Let’s Face It: The Market Is Much Different Than It Was 20 Years Ago
In this day and age, it’s important for businesses to stay competitive. To do so, they must casro annual what it takes to remain relevant, top-of-mind, and respected by their audience. Cold-calling and brochures alone won’t do the trick anymore. Whether you’re selling products, services, ideas, or technology, your company represents solutions to the problems of prospective customers and your brand can satisfy a want or a need, compelling them to make a purchase. Depending which industry you’re in, the length of a typical sales cycle may vary and, it’s up to your company to nurture prospects along that journey by fostering awareness, creating interest, building a case for why your brand meets their needs, presenting solutions, following up, and winning the customer.
Enter Stage Right, Marketing
Today’s sales people have many methods of closing deals, and for some it’s easier than others. A lot of it depends on the quality, price, and demand for your product or service, all of which can be amplified with the right tools. More companies than ever are turning to the continually evolving world of marketing to create resources for their sales teams and to generate or increase brand awareness. Marketing – and its parallel relationship to sales – are about so much more than creating fancy flyers about your latest product or promotion. Marketing does something that a sales team alone can’t do: create opportunities where there were none by increasing brand visibility on all fronts and then supporting the sales team with the resources necessary to enrich the selling process by speaking to the needs of the customer on a personal (or organizational) level. This requires insight, data, the ability to relate and identify with consumers, story-telling skills, and the creation of compelling content that will lead to conversions.
And what many companies don’t understand about this process is that it often works as much (if not more) behind the scenes as it does outwardly and in-your-face. So much of the marketing world is measured by its effectiveness in capturing leads that convert to sales in an immediate way; however the unseen, intangible results (the part of the iceberg that is under the water) are just as crucial to a business’s success. For every opportunity captured there are multiples more being born, and the length of time it may take to nurture those opportunities into full-blown customers may depend on the prospect’s budget, company initiatives, workload, decision-making ability, and the effectiveness of your company’s sales team.
So think of marketing like the lifecycle of the butterfly. Most people would equate victory with only the emergence of the beautiful monarch, not recognizing that the butterfly wasn’t born looking so regal and enchanting. While the finished product or end result is what most companies focus on, the formative stages that often go unseen for weeks or months are what a marketing department is continually working to build.
Many sales-focused organizations miss or fail to recognize the metamorphosis that is about to occur while the “butterfly” is in its caterpillar or chrysalis (cocoon) stage, equating ROI only to spikes in the sales forecast.
This can make marketing impact and metrics a little more complicated to measure – it’s not always so black and white. Much of the transformation of opportunities to sales also depends on the relationship between sales and marketing and how well strategies are communicated and executed. A well-supported marketing program hands-down makes your sales team more effective and helps them catch more butterflies.

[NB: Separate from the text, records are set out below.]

Simulation summary

* BaZrSi2O7(010) slab in P2_1/c, monoclinic, outermost layer Zr, subsurface Ba, from the bulk band edges: r²SCAN ionization energy 5.28 eV
* I-Cu2WS4(001) slab, outermost layer 2 S, subsurface Cu2W, from the bulk band edges: r2SCAN+rVV10 electron affinity 4.23 eV
* baddeleyite-type HfO2, Si-for-Hf substitution adjacent to a S-for-O substitution: HSE06 (remark: the host may rearrange around S_O–Si_Hf(+8); S_O–Si_Hf(+8) may not be converged; S_O(+8) may not be converged; a level of S_O–Si_Hf may be missing) binding energy (positive if they attract) (S_O(+8) + Si_Hf(0) → S_O–Si_Hf(+8)) 3.41 eV
* TlLaGeSe4 in Pbca, orthorhombic, N-for-Se substitution, 8c site (0.09, 0.66, 0.7), most favorable growth conditions for this defect: r2SCAN+rVV10 with HSE06 band edges formation energy with Fermi level at valence band top (charge +1) 2.75 eV, formation energy with Fermi level at valence band top (charge 0) 2.90 eV, formation energy with Fermi level at valence band top (charge -1) 3.12 eV
* ordered InSb0.25As0.75 in P-43m, cubic, isolated V solute atom: r2SCAN+rVV10 (remark: it replaces In; with a chemical potential of -0.4 eV for the replaced atom) heat of solution from its element 0.30 eV
* ErBi2O4Cl in P4/mmm, tetragonal, S-for-Cl substitution: r2SCAN with HSE06 band edges (remark: further charges may be stable; 4f levels left out) transition level above valence band (0/-1) 1.06 eV, transition level below conduction band (0/-1) 1.39 eV
* Ba2InSbSe5 in Cmc2_1, orthorhombic, In-on-Sb antisite, at the allowed chemical potentials that minimize its formation energy: r2SCAN+rVV10 with HSE06 band edges (remark: further charges may be stable; By its imaginary polar vibration the perfect crystal would distort at 0 K, and these numbers are for the undistorted form) formation energy with Fermi level in mid gap 0.25 eV
* columbite-type MgV2O6(010) slab in Pbcn, orthorhombic, outermost layer 2 O, subsurface 2 O, 2 O and MgV2: r²SCAN filled surface states above valence top 0.17 eV, tensile surface stress averaged over directions -0.9 N/m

First-principles data

[r²SCAN+D4] Na2RbCsS2 (P4mm): V/N = 28.9 Å³ per atom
First-principles data

* CdHgSTe (P3m1): DFT-PBE bulk modulus 40 GPa
* NiAuPd$_2$In$_2$ (P3m1): DFT-PBEsol density 12.11 g/cm³, mean distance to the nearest neighbour 2.677 Å, lattice constant a 4.463 Å, lattice constant c 5.547 Å, mean distance from the Pd site to its 14 nearest neighbours 2.932 Å
* AlN, sheet, -1.6% uniaxial strain along a shortest lattice vector: PBE0@PBE ionization energy 6.62 eV
* VSnSe$_4$, nanosheet, +2% uniaxial strain in its plane, at right angles to a shortest lattice vector, other dimensions held: DFT (r2SCAN) density of states within about 0.2 eV of the Fermi level 0.356 states/eV per atom
* MoSeTe (P-6m2), +4.5% shear strain between [11-20] and [0001]: rVV10 lowest optical phonon at the zone centre (negative if imaginary) 19.20 cm⁻¹
* In$_2$PSb (P3m1), at 4 GPa: MS2 calculated band gap 0.00 eV
* GeSiSb2 (R3m): optB88-vdW (remark: doubtful) density of states within about 0.2 eV of the Fermi level 0.071 states/eV per atom
* MgZn2O3 (P2/m): r2SCAN+rVV10 calculated band gap 1.89 eV; vs lab value: MgZn2O3 (alloy, P63mc): band gap = 3.99 eV (film, optical transmission)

At the DFT-LDA level, AgCuSn in P3m1 (on the lattice of AgCuAl) shows an electronic DOS in a window of about ±0.2 eV centered on the Fermi energy of 0.231 states/eV per atom.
formula; functional; remark; shortest bond from adsorbate Al to surface Co [Å]; shortest bond from adsorbate Al to surface Al [Å]; shortest bond from adsorbate F to surface Al [Å]; Al-C bond length within the adsorbate [Å]; Al-F bond length within the adsorbate [Å]
Al(CH3)2F on Al/Co-terminated CoAl(110); rev-vdW-DF2; some starts fell apart, so it may be short-lived; 2.54; 2.93; 1.86; 1.98; 1.87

crystal  symmetry  system  method  remark  result
Ga$_{4}$P$_{3}$As  No. 156  biaxial ε$_{∥}$ = -1%, (11$\bar{2}$0) plane  DFT (r2SCAN)  doubtful  low-frequency dielectric constant 11.4
Mo3WS12  P1  -  DFT (PBEsol)  -  electron band mass 0.78 mₑ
Calculated properties

At the r2SCAN meta-GGA level, orthorhombic Sc2Ge [Pnma] shows an average partial charge on scandium by Bader partitioning of 1.16 e and an average partial charge on germanium by Bader partitioning of -2.32 e.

MS1 predicts that GaMnZr2Hf3Sb2 (No. 38) (no spin) (remark: doubtful: it includes the strain energy of another functional's geometry) has an energy referenced to the solution from a ferromagnetic initial guess of 1444 meV per Mn atom.

HSE06+D3 predicts that C7H5Br2NO2 (No. 2) (at 4.5 GPa) has a calculated Eg of 3.5 eV.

DFT results

AgAlO2 (space group R-3m) / DFT (PBEsol) / mean electron mass: 0.31 m_e
orthorhombic tridymite (silicon(IV) oxide) (space group C2221, no. 20), +3% strain applied along the [010] axis / DFT (PBEsol) / mean electron mass: 0.56 m_e; vs experiment: SiO2 (amorphous): electron mass 0.5 m_e (film, tunnelling effective mass, thermally grown thin oxide, Fowler-Nordheim tunnelling)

First-principles data

formula, space group, system, measured, functional, remark, result
tetragonal Ag5PZn, P4/mmm, -, -, PBEsol, -, DOS near EF (about ±0.4 eV) 0.326 states/eV per atom
monoclinic ordered Hf1.5Zr2.5C2SO, Pm, -, -, OFR2, doubtful: it includes the strain energy of another functional's geometry, Zr4C2SO–Hf4C2SO mixing energy (R-3m endmembers as reference) -1.733 meV per atom
tetragonal In2Ir2Sr, I4/mmm, "cadmium atom occupying an indium lattice site, 1-in-10 replacement", -, r2SCAN+SOC, -, DOS near EF (about ±0.4 eV) 0.500 states/eV per atom
CuIn2S2Se2, C2, "Br substituting for Se, 1 in 10", -, PET-OMAD-S (machine-learned potential), -, substitutional energy -0.94 eV
trigonal Pb2SSnTe2(11-20) surface, P-3m1, 8.8 Å thick film, -, HSEsol, -, calculated minimum direct energy gap 1.336 eV
orthorhombic Ca2FP(010) surface, Pmmn, 10.6 Å thick film, -, optB88-vdW, -, electron affinity (EA) 1.69 eV
WMoS2Se2, Pmn21, -, "WMoS2Se2 (alloy, P63/mmc): optical gap 1.74 eV (nanostructure, UV-Vis absorbance)", TPSSh, -, calculated largest spacing between adjacent energy levels near the Fermi level 1.438 eV; calculated gap between the highest occupied and lowest unoccupied levels 1.438 eV
trigonal CuGaMg3Y3Zn, P3, "neutral native yttrium interstitial, relative to the pure elements, supercell of 27 atoms", -, HSE06, doubtful: it includes the strain energy of another functional's geometry, defect formation enthalpy ΔHf 3.38 eV
tetragonal CoCuNi2, P4/mmm, "gold atom occupying a copper lattice site, 1-in-8 replacement", -, r2SCAN, -, substitutional energy 0.29 eV
triclinic C3Sn2Zr5, P-1, "neutral missing zirconium atom (site 3 of 3), relative to the pure elements, supercell of 30 atoms", -, MACE-MPA-0 (machine-learned potential), -, defect formation enthalpy ΔHf 4.49 eV
tetragonal Hf2N2O, I4/mmm, -, -, r2SCAN, doubtful: two programs disagree under PBEsol, calculated Eg 2.38 eV
orthorhombic CdCsKPb, Ama2, "gallium atom occupying a lead lattice site, 1-in-8 replacement", -, r2SCAN, -, calculated largest spacing between adjacent energy levels near the Fermi level 0.317 eV; calculated gap between the highest occupied and lowest unoccupied levels 0.317 eV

Here’s How to Nourish, Preserve, and Grow Your Butterfly Population
Use original content – Always!
An investment in a team member with a strong background in writing, an understanding of your industry and subject matter, and a creative spirit is one of the wisest and most profitable investments your company will ever make. Nothing will stunt your growth faster than failing to invest in the marketing of your company. Without a copy writer or a team of marketing professionals, some companies try to take the DIY approach to branding and communications and don’t understand the risks involved.